● **What the exercise asks**:
Return only that part of the material below which starts with the line containing "We ran HSE03" and goes on through the line containing "When cubic AgPdZrMg", restated exactly.
----
Computed values

When orthorhombic NiCoHfSi2 [Cccm] (-1.2% biaxial strain parallel to (001)) is calculated with PBEsol, the density of states within about 0.2 eV of the Fermi level is 0.596 states/eV per atom, the energy relative to the unstrained cell is 4.924 meV/atom and the mean in-plane stress, positive in tension is -4.863 GPa.

We ran LDA on tetragonal FeMoTi6 [I4/mmm] (uniaxial strain ∥ [001]: +2.25%) and found that its density of states within about 0.2 eV of the Fermi level is 1.437 states/eV per atom.

We ran HSE06 on fluorite-type platinum dialuminide and found that its density of states within about 0.2 eV of the Fermi level is 0.327 states/eV per atom and its mean Fermi velocity is 12.10 10⁵ m/s.

When hexagonal ZnAu5 [P-62m] is calculated with optB88-vdW, the density of states within about 0.2 eV of the Fermi level is 0.281 states/eV per atom.

We ran PBEsol on HfAu5Zn4 [P4/mmm] and found that its density of states within about 0.2 eV of the Fermi level is 0.377 states/eV per atom.

We ran PBEsol on tetragonal CuNa5N2 [I4/mmm] (pressurized to 2 GPa) and found that its density of states within about 0.2 eV of the Fermi level is 0.397 states/eV per atom.

When rhombohedral Ta5C3P2 [R-3m] (uniaxial strain ∥ [0001]: -1.5%) is calculated with r²SCAN, the density of states within about 0.2 eV of the Fermi level is 0.265 states/eV per atom, the energy relative to the unstrained cell is 3.125 meV/atom and the uniaxial stress, positive in tension is -5.154 GPa.

When rhombohedral Al4Rh2Mn [R-3m] is calculated with OFR2, the density of states within about 0.2 eV of the Fermi level is 0.316 states/eV per atom, the spin polarisation near the Fermi level is -20.76 % and the largest spin moment on one atom is 3.127 μB.

We ran r2SCAN+rVV10 on Zr2O [P-3m1] (on the lattice of Ti2O) and found that its density of states within about 0.2 eV of the Fermi level is 0.438 states/eV per atom and its mean Fermi velocity is 4.261 10⁵ m/s.

We ran r²SCAN on La2Ir3CuGa4 [P-4m2] (+2% biaxial strain in the (110) plane) and found that its density of states within about 0.2 eV of the Fermi level is 0.670 states/eV per atom, its energy relative to the unstrained cell is 3.618 meV/atom and its mean in-plane stress, positive in tension is 1.580 GPa.

We ran SG4 on tetragonal TiSi (titanium monosilicide) [P4/mmm] and found that its density of states within about 0.2 eV of the Fermi level is 0.544 states/eV per atom.

When orthorhombic MnReV6 [Cmmm] is calculated with OFR2, the density of states within about 0.2 eV of the Fermi level is 0.832 states/eV per atom.

We ran PBEsol on EuMg5 [C2/m] (remark: doubtful) and found that its density of states within about 0.2 eV of the Fermi level is 0.727 states/eV per atom.

As measured, NbO2 (tetragonal, I41/a) has a shear modulus of 97.7 GPa (298 K, Hill average from single-crystal constants, ultrasonic pulse) and a Poisson's ratio of 0.319 (296 K, Hill average from single-crystal constants, ultrasonic pulse). When NbO2 [Fm-3m] is calculated with PBEsol, the density of states within about 0.2 eV of the Fermi level is 1.161 states/eV per atom, the mean Fermi velocity is 1.920 10⁵ m/s, the shear modulus (Hill average) is 65.38 GPa, the Young's modulus (Hill average) is 182.2 GPa, the energy relative to the I41/a structure is 203.5 meV/atom and the Poisson's ratio (Hill average) is 0.394.

We ran WC on C15 V2Ta and found that its density of states within about 0.2 eV of the Fermi level is 1.566 states/eV per atom.

We ran PBEsol on La2MnO4 [I4/mmm] and found that its density of states within about 0.2 eV of the Fermi level is 0.331 states/eV per atom, its spin polarisation near the Fermi level is -62.25 % and its largest spin moment on one atom is 3.222 μB.

When YScAu2Cd2 [P4/mmm] (+3% biaxial strain in the (110) plane) is calculated with HSE06, the density of states within about 0.2 eV of the Fermi level is 0.324 states/eV per atom.

Experiment gives CsCo2Se2 (I4/mmm) an ordered moment of 0.772 μB (single crystal, for Co, 10 K, single-crystal neutron diffraction). When CsCo2Se2 [I4/mmm] is calculated with MS-PBEl (remark: doubtful: it relaxed to a cell whose proportions differ from the given one's by over 8%), the density of states within about 0.2 eV of the Fermi level is 0.385 states/eV per atom, the spin polarisation near the Fermi level is -11.18 % and the largest spin moment on one atom is 2.188 μB.

We ran HSE03 on Ti2VRuN4 [P-6m2] and found that its density of states within about 0.2 eV of the Fermi level is 0.245 states/eV per atom.

When tetragonal Fe7Si [I4/mmm] is calculated with BEEF-vdW, the density of states within about 0.2 eV of the Fermi level is 0.854 states/eV per atom, the spin polarisation near the Fermi level is -31.49 % and the largest spin moment on one atom is 2.465 μB.

When cubic Pt3Zr is calculated with PBEsol, the density of states within about 0.2 eV of the Fermi level is 0.163 states/eV per atom, the mean Fermi velocity is 3.781 10⁵ m/s, the shear modulus (Hill average) is 119.2 GPa, the Young's modulus (Hill average) is 308.9 GPa, the elastic constant C11 is 378.7 GPa and the elastic constant C12 is 187.8 GPa.

We ran EV93 on trigonal Co4Fe3Si2 [P-3m1] and found that its density of states within about 0.2 eV of the Fermi level is 0.466 states/eV per atom, its spin polarisation near the Fermi level is -11.16 % and its largest spin moment on one atom is 2.787 μB.

When Nb3Ta2Mo4 [P-3m1] is calculated with optB86b-vdW (remark: doubtful), the density of states within about 0.2 eV of the Fermi level is 0.669 states/eV per atom.

When rhombohedral Cr2Ti2HfN5 [R-3m] is calculated with HSE06 (remark: not the ground state), the density of states within about 0.2 eV of the Fermi level is 0.177 states/eV per atom and the largest spin moment on one atom is 2.521 μB.

When cubic AgPdZrMg [F-43m] (with the lattice vectors of MgZrPdZn) is calculated with MS-B86bl, the density of states within about 0.2 eV of the Fermi level is 0.704 states/eV per atom and the mean Fermi velocity is 4.390 10⁵ m/s.

When monoclinic Cu2NiCo2 [C2/m] is calculated with PBEsol, the density of states within about 0.2 eV of the Fermi level is 1.038 states/eV per atom, the spin polarisation near the Fermi level is -67.98 % and the largest spin moment on one atom is 1.550 μB.

We ran PBEsol on orthorhombic GaPtCoU2 [Pmc21] and found that its density of states within about 0.2 eV of the Fermi level is 1.681 states/eV per atom, its spin polarisation near the Fermi level is 6.84 % and its largest spin moment on one atom is 0.333 μB.

When monoclinic SnMgAs2 [Cm] is calculated with PBEsol (remark: doubtful: it relaxed to a cell whose proportions differ from the given one's by over 8%), the density of states within about 0.2 eV of the Fermi level is 0.097 states/eV per atom.

When tetragonal GeSiC [I41md] is calculated with HSE12, the density of states within about 0.2 eV of the Fermi level is 0.046 states/eV per atom.

We ran SOGGA on cubic PdHf3 [Pm-3n] and found that its density of states within about 0.2 eV of the Fermi level is 1.143 states/eV per atom.

When rhombohedral Mo2Cr4Nb [R-3m] (with the lattice vectors of VCr4Mo2) is calculated with vdW-DF-C09, the density of states within about 0.2 eV of the Fermi level is 0.616 states/eV per atom.

When tetragonal Al5Rh2Ta [I4/mmm] (pressurized to 6 GPa) is calculated with WC, the density of states within about 0.2 eV of the Fermi level is 0.166 states/eV per atom.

Simulation summary

CaBiS2Br (C2/m); DFT-r2SCAN; unit-cell parameter a: 13.44 Å; b: 4.063 Å; length of lattice vector c: 10.13 Å; density ρ: 4.721 g/cm³; mean nearest-neighbour distance: 2.718 Å; lattice angle β of the conventional cell: 90.42 deg
Al2 In4 N5 P1 (P3m1); r2SCAN+rVV10; mean atomic volume: 15 Å³ per atom
K1 Ni2 S2 (I4/mmm); PET-OMat-S (machine-learned potential); mean atomic volume: 18 Å³ per atom; vs experiment: volume = 18.44 Å³/atom (diffraction)
O10 Sr4 Zr3 (I4/mmm), under uniaxial strain of +2% in the [100] direction; TM; hole effective mass (harmonic mean over directions): 1.440 mₑ
rock-salt yttrium(III) nitride, -1.5% (111) biaxial strain, out-of-plane dimension fixed; RS-DDH; calculated E_g: 0.8 eV; vs experiment: unstrained YN (Fm-3m): band gap = 1.5 eV
Ir1 Si2 U1 (Immm); DFT-r2SCAN (remark: doubtful); mean atomic volume: 18 Å³ per atom
Mg1 Se4 Zn3 (P3m1); DFT-PBEsol; K_0: 60 GPa
TiRuFeGe (F-43m); DFT-r2SCAN; hole effective mass (harmonic mean over directions): 0.254 mₑ; median optical transition energy: 2.659 eV
Al1 As1 In1 Sb1 (P3m1); DFT-r2SCAN; average electron effective mass: 0.05 mₑ
Heusler FeCo2Ge (Fm-3m); DFT-PBEsol; unit-cell parameter a: 5.649 Å; density ρ: 9.079 g/cm³; mean nearest-neighbour distance: 2.446 Å; shortest Co–neighbor distance in the first coordination shell: 2.446 Å; longest center-to-vertex distance in the Co coordination polyhedron: 2.446 Å; vs experiment: a = 5.738 Å (298 K)
Ba1 Hf1 O8 Sb2 (P-3m1); DFT-PBEsol; lowest optical-branch frequency at the BZ center (negative for an imaginary mode): -72.19 cm^-1; photon energy at which the absorption coefficient reaches 10 μm⁻¹: 3.454 eV; R(589 nm): 12.21 %; real part of the complex refractive index at 589 nm: 2.074; extinction coefficient κ (λ = 589 nm): 0.000; real part of the complex refractive index at 193 nm: 2.264
Fe5BGe2 (I4/mcm), +3% biaxial strain in the (100) plane, other dimensions held; DFT-PBEsol; mean nearest-neighbour distance: 2.246 Å; shortest Fe–neighbor distance in the first coordination shell: 2.176 Å; longest center-to-vertex distance in the Fe coordination polyhedron: 2.404 Å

{"formula": "CaBe2As2", "sg": "P-3m1", "xc": "HSE06", "calculated minimum vertical band gap [eV]": 2.165}
{"formula": "Sr4PbO5", "sg": "I4", "xc": "HSE06", "calculated minimum vertical band gap [eV]": 4.075}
----
● **Your solution**:
We ran HSE03 on Ti2VRuN4 [P-6m2] and found that its density of states within about 0.2 eV of the Fermi level is 0.245 states/eV per atom.

When tetragonal Fe7Si [I4/mmm] is calculated with BEEF-vdW, the density of states within about 0.2 eV of the Fermi level is 0.854 states/eV per atom, the spin polarisation near the Fermi level is -31.49 % and the largest spin moment on one atom is 2.465 μB.

When cubic Pt3Zr is calculated with PBEsol, the density of states within about 0.2 eV of the Fermi level is 0.163 states/eV per atom, the mean Fermi velocity is 3.781 10⁵ m/s, the shear modulus (Hill average) is 119.2 GPa, the Young's modulus (Hill average) is 308.9 GPa, the elastic constant C11 is 378.7 GPa and the elastic constant C12 is 187.8 GPa.

We ran EV93 on trigonal Co4Fe3Si2 [P-3m1] and found that its density of states within about 0.2 eV of the Fermi level is 0.466 states/eV per atom, its spin polarisation near the Fermi level is -11.16 % and its largest spin moment on one atom is 2.787 μB.

When Nb3Ta2Mo4 [P-3m1] is calculated with optB86b-vdW (remark: doubtful), the density of states within about 0.2 eV of the Fermi level is 0.669 states/eV per atom.

When rhombohedral Cr2Ti2HfN5 [R-3m] is calculated with HSE06 (remark: not the ground state), the density of states within about 0.2 eV of the Fermi level is 0.177 states/eV per atom and the largest spin moment on one atom is 2.521 μB.

When cubic AgPdZrMg [F-43m] (with the lattice vectors of MgZrPdZn) is calculated with MS-B86bl, the density of states within about 0.2 eV of the Fermi level is 0.704 states/eV per atom and the mean Fermi velocity is 4.390 10⁵ m/s.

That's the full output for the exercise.